Good point, but at that time we need to expose the !SC via uAPI which
is currently not supported.

>
> PS: I have other comments below in previous reply - please have a look too! :-D

Sorry for missing that part :(

>
> >
> > Thanks
> >
> >
> > >
> > > >
> > > > Signed-off-by: Jason Wang <jasowang@redhat.com>
> > > > ---
> > > >  hw/i386/intel_iommu.c          | 18 ++++++++++++------
> > > >  hw/i386/intel_iommu_internal.h |  2 ++
> > > >  2 files changed, 14 insertions(+), 6 deletions(-)
> > > >
> > > > diff --git a/hw/i386/intel_iommu.c b/hw/i386/intel_iommu.c
> > > > index 294499ee20..3bcac56c3e 100644
> > > > --- a/hw/i386/intel_iommu.c
> > > > +++ b/hw/i386/intel_iommu.c
> > > > @@ -969,7 +969,8 @@ static dma_addr_t vtd_get_iova_pgtbl_base(IntelIOMMUState *s,
> > > >  static uint64_t vtd_spte_rsvd[5];
> > > >  static uint64_t vtd_spte_rsvd_large[5];
> > > >
> > > > -static bool vtd_slpte_nonzero_rsvd(uint64_t slpte, uint32_t level)
> > > > +static bool vtd_slpte_nonzero_rsvd(IntelIOMMUState *s,
> > > > +                                   uint64_t slpte, uint32_t level)
> > > >  {
> > > >      uint64_t rsvd_mask = vtd_spte_rsvd[level];
> > > >
> > > > @@ -979,6 +980,10 @@ static bool vtd_slpte_nonzero_rsvd(uint64_t slpte, uint32_t level)
> > > >          rsvd_mask = vtd_spte_rsvd_large[level];
> > > >      }
> > > >
> > > > +    if (s->scalable_mode) {
> > > > +        rsvd_mask &= ~VTD_SPTE_SNP;
> > > > +    }
> > >
> > > IMHO what we want to do is only to skip the leaves of pgtables on SNP, so maybe
> > > we still want to keep checking the bit 11 reserved for e.g. common pgtable dir
> > > entries?

Maybe, but it's probably a question that can only be answered by
Intel.
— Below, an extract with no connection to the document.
0.1667, 0.1685], ["C", 0.5, 0.5, 0.1685], ["C", 0.6667, 0.8333, 0.1685], ["C", 0.5, 1.0, 0.1685], ["C", 0.6667, 0.3333, 0.1685], ["C", 0.8333, 0.6667, 0.1685], ["C", 0.8333, 0.1667, 0.1685], ["Si", 1.0, 0.5, 0.2075], ["Si", 0.1667, 0.8333, 0.2075], ["Si", 0.0, 0.0, 0.2075], ["Si", 0.1667, 0.3333, 0.2075], ["Si", 0.3333, 0.6667, 0.2075], ["Si", 0.3333, 0.1667, 0.2075], ["Si", 0.5, 0.5, 0.2075], ["Si", 0.6667, 0.8333, 0.2075], ["Si", 0.5, 1.0, 0.2075], ["Si", 0.6667, 0.3333, 0.2075], ["Si", 0.8333, 0.6667, 0.2075], ["Si", 0.8333, 0.1667, 0.2075], ["C", 0.1667, 0.6667, 0.2205], ["C", 0.3333, 0.0, 0.2205], ["C", 0.1667, 0.1667, 0.2205], ["C", 0.3333, 0.5, 0.2205], ["C", 0.5, 0.8333, 0.2205], ["C", 0.5, 0.3333, 0.2205], ["C", 0.6667, 0.6667, 0.2205], ["C", 0.8333, 0.0, 0.2205], ["C", 0.6667, 0.1667, 0.2205], ["C", 0.8333, 0.5, 0.2205], ["C", 0.0, 0.8333, 0.2205], ["C", 0.0, 0.3333, 0.2205], ["H", 0.1667, 0.6667, 0.2425], ["H", 0.3333, 0.0, 0.2425], ["H", 0.1667, 0.1667, 0.2425], ["H", 0.3333, 0.5, 0.2425], ["H", 0.5, 0.8333, 0.2425], ["H", 0.5, 0.3333, 0.2425], ["H", 0.6667, 0.6667, 0.2425], ["H", 0.8333, 0.0, 0.2425], ["H", 0.6667, 0.1667, 0.2425], ["H", 0.8333, 0.5, 0.2425], ["H", 0.0, 0.8333, 0.2425], ["H", 0.0, 0.3333, 0.2425], ["Nb", 0.4807, 0.1739, 0.9438], ["O", 0.4036, 0.4285, 0.7539], ["O", 0.4377, 0.0095, 0.9187], ["O", 0.6595, 0.9658, 0.9173], ["O", 0.304, 0.8387, 0.6434], ["Nb", 0.2479, 0.8478, 0.9029], ["Nb", 0.4926, 0.8751, 0.7669], ["O", 0.6755, 0.7491, 0.7102], ["O", 0.0423, 0.5155, 0.965], ["O", 0.3708, 0.914, 0.7442], ["N", 0.5454, 0.4483, 0.7038], ["O", 0.3307, 0.1529, 0.6006], ["O", 0.5085, 0.6469, 0.649], ["Nb", 0.8203, 0.4938, 0.6246], ["O", 0.5242, 0.7248, 0.755], ["N", 0.3214, 0.7272, 0.9188], ["Nb", 0.2488, 0.2188, 0.7662], ["N", 0.9944, 0.655, 0.6417], ["Nb", 0.4957, 0.8594, 0.9409], ["O", 0.164, 0.8365, 0.5987], ["Nb", 0.8284, 0.0066, 0.9421], ["O", 0.7365, 0.048, 0.6592], ["O", 0.9561, 0.1283, 0.9084], ["O", 0.1569, 0.9914, 0.646], ["O", 0.351, 0.6822, 0.9673], ["Ba", 0.1206, 0.5036, 0.7698], ["O", 0.8744, 0.328, 0.789], ["O", 0.0513, 0.7198, 0.9138], ["O", 0.0279, 0.1698, 0.649], ["O", 0.3282, 0.4803, 0.9169], ["Nb", 0.4253, 0.25, 0.6962], ["Nb", 0.6478, 0.6764, 0.6256], ["O", 0.5052, 0.5034, 0.9666], ["O", 0.6708, 0.9985, 0.7297], ["O", 0.2056, 0.7608, 0.7004], ["O", 0.6825, 0.5156, 0.6446], ["N", 0.8438, 0.1537, 0.9635], ["O", 0.8608, 0.348, 0.6435], ["Nb", 0.9859, 0.8001, 0.9432], ["Nb", 0.1807, 0.5242, 0.9371], ["O", 0.4776, 0.3046, 0.9193], ["Nb", 0.0724, 0.1442, 0.833], ["O", 0.6607, 0.8157, 0.5987], ["Nb", 0.3609, 0.3767, 0.9428], ["Nb", 0.9854, 0.8437, 0.6218], ["O", 0.0478, 0.707, 0.7458], ["O", 0.0041, 0.5188, 0.5973], ["O", 0.988, 0.2702, 0.8372], ["Nb", 0.0453, 0.033, 0.8906], ["O", 0.6387, 0.0257, 0.788], ["Nb", 0.4878, 0.5673, 0.7261], ["Ba", 0.8268, 0.2566, 0.8895], ["N", 0.8415, 0.6632, 0.9635], ["Nb", 0.0753, 0.0605, 0.6778], ["N", 0.9898, 0.9755, 0.5979], ["Nb", 0.8128, 0.179, 0.8128], ["Ba", 0.8492, 0.6483, 0.6912], ["Nb", 0.8681, 0.1804, 0.636], ["O", 0.3361, 0.5731, 0.708], ["Ba", 0.4061, 0.0136, 0.8274], ["O", 0.819, 0.1488, 0.5982], ["O", 0.9804, 0.978, 0.9654], ["O", 0.3722, 0.1614, 0.7293], ["O", 0.4472, 0.159, 0.658], ["N", 0.3359, 0.177, 0.9643], ["O", 0.0816, 0.9192, 0.7031], ["O", 0.8939, 0.0485, 0.8079], ["N", 0.22, 0.1883, 0.807], ["N", 0.6513, 0.8453, 0.9628], ["Nb", 0.6885, 0.9291, 0.6971], ["O", 0.5166, 0.5199, 0.5987], ["O", 0.6479, 0.3016, 0.9652], ["O", 0.6908, 0.3499, 0.5975], ["O", 0.2702, 0.8549, 0.8664], ["O", 0.1458, 0.9994, 0.7591], ["O", 0.1873, 0.0055, 0.9078], ["O", 0.6835, 0.1692, 0.8396], ["O", 0.8304, 0.8143, 0.6475], ["Nb", 0.3196, 0.71, 0.6817], ["N", 0.8337, 0.6632, 0.5994], ["O", 0.4788, 0.0149, 0.6007], ["O", 0.1598, 0.8486, 0.9659], ["O", 0.9811, 0.9574, 0.8547], ["N", 0.4998, 0.8631, 0.6831], ["O", 0.1689, 0.2043, 0.8686], ["O", 0.3546, 0.7869, 0.7931], ["O", 0.3056, 0.6655, 0.5977], ["O", 0.8972, 0.8714, 0.9165], ["Ba", 0.3059, 0.3729, 0.6356], ["O", 0.0541, 0.4489, 0.9101], ["O", 0.1429, 0.3316, 0.5982], ["Nb", 0.1625, 0.6563, 0.6248], ["Nb", 0.3551, 0.0307, 0.6288], ["N", 0.243, 0.2283, 0.6866], ["O", 0.4916, 0.9988, 0.9677], ["O", 0.2049, 0.5592, 0.6521], ["Ba", 0.8824, 0.9772, 0.7572], ["Nb", 0.1811, 0.8823, 0.7338], ["N", 0.1049, 0.2456, 0.757], ["O", 0.9094, 0.0317, 0.6977], ["N", 0.1948, 0.3603, 0.9625]]}, "structure_after_r2scan": {"lattice_angstrom": [[9.228, 5.328, 0.0], [-9.228, 5.328, 0.0], [0.0, 0.0, 48.546]], "sites_fractional": [["Si", 0.9988, 0.5, 0.5633], ["Si", 0.1654, 0.8331, 0.5639], ["Si", 0.9986, 0.9988, 0.5639], ["Si", 0.1601, 0.3309, 0.5663], ["Si", 0.329, 0.6647, 0.5644], ["Si", 0.3307, 0.1641, 0.5654], ["Si", 0.5013, 0.5024, 0.5651], ["Si", 0.6662, 0.8311, 0.5648], ["Si", 0.4967, 0.0001, 0.5653], ["Si", 0.6688, 0.3342, 0.5643], ["Si", 0.832, 0.6652, 0.564], ["Si", 0.8307, 0.1631, 0.5646], ["C", 0.1652, 0.667, 0.551], ["C", 0.3318, 0.9994, 0.5517], ["C", 0.1664, 0.1671, 0.5523], ["C", 0.3315, 0.4983, 0.5527], ["C", 0.4989, 0.8335, 0.553], ["C", 0.4988, 0.3326, 0.553], ["C", 0.666, 0.6663, 0.5512], ["C", 0.8311, 0.9982, 0.5516], ["C", 0.6643, 0.1646, 0.5523], ["C", 0.8327, 0.4998, 0.5508], ["C", 0.9994, 0.8317, 0.551], ["C", 0.9959, 0.3315, 0.5518], ["Si", 0.1662, 0.6668, 0.5124], ["Si", 0.3329, 0.9999, 0.5127], ["Si", 0.167, 0.167, 0.5131], ["Si", 0.3329, 0.4994, 0.5133], ["Si", 0.4999, 0.8335, 0.5132], ["Si", 0.4994, 0.3331, 0.5132], ["Si", 0.6665, 0.6666, 0.5126], ["Si", 0.8328, 0.9995, 0.5127], ["Si", 0.6662, 0.1661, 0.5129], ["Si", 0.8333, 0.5001, 0.5123], ["Si", 0.9999, 0.8327, 0.5124], ["Si", 0.9991, 0.3327, 0.5128], ["C", 0.1667, 0.5, 0.4998], ["C", 0.3333, 0.8333, 0.4998], ["C", 0.1667, 1.0, 0.4998], ["C", 0.3333, 0.3333, 0.4998], ["C", 0.5, 0.6667, 0.4998], ["C", 0.5, 0.1667, 0.4998], ["C", 0.6667, 0.5, 0.4998], ["C", 0.8333, 0.8333, 0.4998], ["C", 0.6667, 1.0, 0.4998], ["C", 0.8333, 0.3333, 0.4998], ["C", 0.0, 0.6667, 0.4998], ["C", 0.0, 0.1667, 0.4998], ["Si", 0.1667, 0.5, 0.4608], ["Si", 0.3333, 0.8333, 0.4608], ["Si", 0.1667, 1.0, 0.4608], ["Si", 0.3333, 0.3333, 0.4608], ["Si", 0.5, 0.6667, 0.4608], ["Si", 0.5, 0.1667, 0.4608], ["Si", 0.6667, 0.5, 0.4608], ["Si", 0.8333, 0.8333, 0.4608], ["Si", 0.6667, 1.0, 0.4608], ["Si", 0.8333, 0.3333, 0.4608], ["Si", 0.0, 0.6667, 0.4608], ["Si", 0.0, 0.1667, 0.4608], ["C", 0.1667, 0.6667, 0.4478], ["C", 0.3333, 0.0, 0.4478], ["C", 0.1667, 0.1667, 0.4478], ["C", 0.3333, 0.5, 0.4478], ["C", 0.5, 0.8333, 0.4478], ["C", 0.5, 0.3333, 0.4478], ["C", 0.6667, 0.6667, 0.4478], ["C", 0.8333, 0.0, 0.4478], ["C", 0.6667, 0.1667, 0.4478], ["C", 0.8333, 0.5, 0.4478], ["C", 0.0, 0.8333, 0.4478], ["C", 0.0, 0.3333, 0.4478], ["Si", 0.1667, 0.6667, 0.4089], ["Si", 0.3333, 0.0, 0.4089], ["Si", 0.1667, 0.1667, 0.4089], ["Si", 0.3333, 0.5, 0.4089], ["Si", 0.5, 0.8333, 0.4089], ["Si", 0.5, 0.3333, 0.4089], ["Si", 0.6667, 0.6667, 0.4089], ["Si", 0.8333, 0.0, 0.4089], ["Si", 0.6667, 0.1667, 0.4089], ["Si", 0.8333, 0.5, 0.4089], ["Si", 0.0, 0.8333, 0.4089], ["Si", 0.0, 0.3333, 0.4089], ["C", 1.0, 0.5, 0.396], ["C", 0.1667, 0.8333, 0.396], ["C", 0.0, 0.0, 0.396], ["C", 0.1667, 0.3333, 0.396], ["C", 0.3333, 0.6667, 0.396], ["C", 0.3333, 0.1667, 0.396], ["C", 0.5, 0.5, 0.396], ["C", 0.6667, 0.8333, 0.396], ["C", 0.5, 1.0, 0.396], ["C", 0.6667, 0.3333, 0.396], ["C", 0.8333, 0.6667, 0.396], ["C", 0.8333, 0.1667, 0.396], ["Si", 1.0, 0.5, 0.357], ["Si", 0.1667, 0.8333, 0.357], ["Si", 0.0, 0.0, 0.357], ["Si", 0.1667, 0.3333, 0.357], ["Si", 0.3333, 0.6667, 0.357], ["Si", 0.3333, 0.1667, 0.357], ["Si", 0.5, 0.5, 0.357], ["Si", 0.6667, 0.8333, 0.357], ["Si", 0.5, 1.0, 0.357], ["Si", 0.6667, 0.3333, 0.357], ["Si", 0.8333, 0.6667, 0.357], ["Si", 0.8333, 0.1667, 0.357], ["C", 0.1667, 0.6667, 0.344], ["C", 0.3333, 0.0, 0.344], ["C", 0.1667, 0.1667, 0.344], ["C", 0.3333, 0.5, 0.344], ["C", 0.5, 0.8333, 0.344], ["C", 0.5, 0.3333, 0.344], ["C", 0.6667, 0.6667, 0.344], ["C", 0.8333, 0.0, 0.344], ["C", 0.6667, 0.1667, 0.344], ["C", 0.8333, 0.5, 0.344], ["C", 0.0, 0.8333, 0.344], ["C", 0.0, 0.3333, 0.344], ["H", 0.1667, 0.6667, 0.322], ["H", 0.3333, 0.0, 0.322], ["H", 0.1667, 0.1667, 0.322], ["H", 0.3333, 0.5, 0.322], ["H", 0.5, 0.8333, 0.322], ["H", 0.5, 0.3333, 0.322], ["H", 0.6667, 0.6667, 0.322], ["H", 0.8333, 0.0, 0.322], ["H", 0.6667, 0.1667, 0.322], ["H", 0.8333, 0.5, 0.322], ["H", 0.0, 0.8333, 0.322], ["H", 0.0, 0.3333, 0.322], ["Si", 0.008, 0.5032, 0.9988], ["Si", 0.166, 0.836, 0.0], ["Si", 0.996, 0.9966, 0.9999], ["Si", 0.1693, 0.3368, 0.9985], ["Si", 0.3371, 0.6707, 0.0011], ["Si", 0.3328, 0.1678, 0.0004], ["Si", 0.5022, 0.5025, 0.001], ["Si", 0.6641, 0.8347, 0.9986], ["Si", 0.5005, 0.0005, 0.002], ["Si", 0.6667, 0.3303, 0.9998], ["Si", 0.8334, 0.6645, 0.999], ["Si", 0.8368, 0.1676, 0.9993], ["C", 0.1691, 0.6706, 0.0129], ["C", 0.3333, 0.0017, 0.0131], ["C", 0.1646, 0.1664, 0.0117], ["C", 0.3349, 0.5017, 0.0131], ["C", 0.5014, 0.8353, 0.0138], ["C", 0.5015, 0.3344, 0.013], ["C", 0.6685, 0.669, 0.0121], ["C", 0.8325, 0.9992, 0.0128], ["C", 0.6691, 0.1668, 0.013], ["C", 0.8356, 0.4981, 0.0113], ["C", 0.9988, 0.8326, 0.0132], ["C", 0.0027, 0.3352, 0.0122], ["Si", 0.1668, 0.6674, 0.0517], ["Si",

I can change it for the next version if you stick.

> > >
> > > To do so, how about directly modifying the vtd_spte_rsvd* fields in vtd_init()?
> > > I think we only need to modify 4k/2m/1g entries to mask bit 11, they're:
> > >
> > >   - vtd_spte_rsvd[1] (4K)
> > >   - vtd_spte_rsvd_large[2] (2M)
> > >   - vtd_spte_rsvd_large[3] (1G)
> > >
> > > What do you think?  Then we avoid passing IntelIOMMUState* all over too.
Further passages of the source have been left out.